Abstract

The Canadian Land Surface Scheme is employed in off-line tests to represent a 1200 km 2 patch of the Boreal Ecosystem-Atmosphere Study Northern Study Area, a heterogeneous region of boreal forest in north-central Manitoba. The soils in the region vary from rapidly draining coarse sand to poorly drained areas of peat overlying clay, including wetlands. Observed surface fluxes from four sites, a young jack pine stand, an old jack pine stand, an old black spruce stand and a FEN, are scaled by proportional weighting to represent the study area. The performance of the mosaic approach, in which the region has been represented by four distinct patches, is compared with that of the aggregated approach, in which mean surface parameters have been defined based on fractional coverage.
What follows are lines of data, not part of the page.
DFT results

TaV14Mo (Cmmm)
functional: r2SCAN
net magnetization: 0.00 μB per atom

MnSnF4 (P-1)
functional: r2SCAN+U
net magnetization: 0.00 μB per atom

La2Co2Br (P-6m2)
functional: r2SCAN
net magnetization: 0.52 μB per atom

Heusler GdAg2In
functional: r2SCAN
net magnetization: 0.00 μB per atom

TlFe2Se2 (Cmcm)
functional: r2SCAN
net magnetization: 0.00 μB per atom

CH4EuNaO7P2 (P21/c)
functional: r2SCAN+rVV10
net magnetization: 0.38 μB per atom

Cs2PuI4Br2 (C2/m)
functional: r2SCAN+U
net magnetization: 0.00 μB per atom

V6Cr5Fe (Immm)
functional: r2SCAN
net magnetization: 0.22 μB per atom

V8Rh (I4/mmm)
functional: r2SCAN
net magnetization: 0.05 μB per atom

Sc5Mg (P4/mmm)
functional: r2SCAN
net magnetization: 0.28 μB per atom

LiTl2GdCl6 (P-1)
functional: r2SCAN+rVV10
net magnetization: 0.70 μB per atom

Ni3Pt4Al2 (C2/m)
functional: r2SCAN
net magnetization: 0.22 μB per atom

Various soil columns are employed in the aggregated approach, in order to assess the effects of representing the heterogeneous soils of the region in a single column. While the conservative water use at all of the sites limits the effects of changes in the soil column on the turbulent fluxes, important effects are noted. Soil evaporation is overestimated when an organic or composite soil layer is represented at the surface, and underestimated when a sandy soil column is represented. Soil evaporation can be calibrated to match that of the mosaic method, however, the need for more robust methods of accomplishing this is acknowledged. The process of aggregating the soil column eliminates the dry sandy zones which experience periods of moisture stress. This results in periods of increased canopy conductance and an overestimation of the latent heat flux. A 2-patch mosaic, with one patch consisting of sandy soil and the other patch of organic soil over clay, allows moisture stress to occur and produces modelled half-hourly sensible and latent heat fluxes that agree more closely to those of the 4-patch mosaic than any of the aggregated runs, across the range of hydro-meteorological variables. Throughout the course of the model runs presented here, the 2-patch mosaic also exhibits cumulative drainage and evapotranspiration closer to that of the 4-patch mosaic than any of the aggregated soil columns.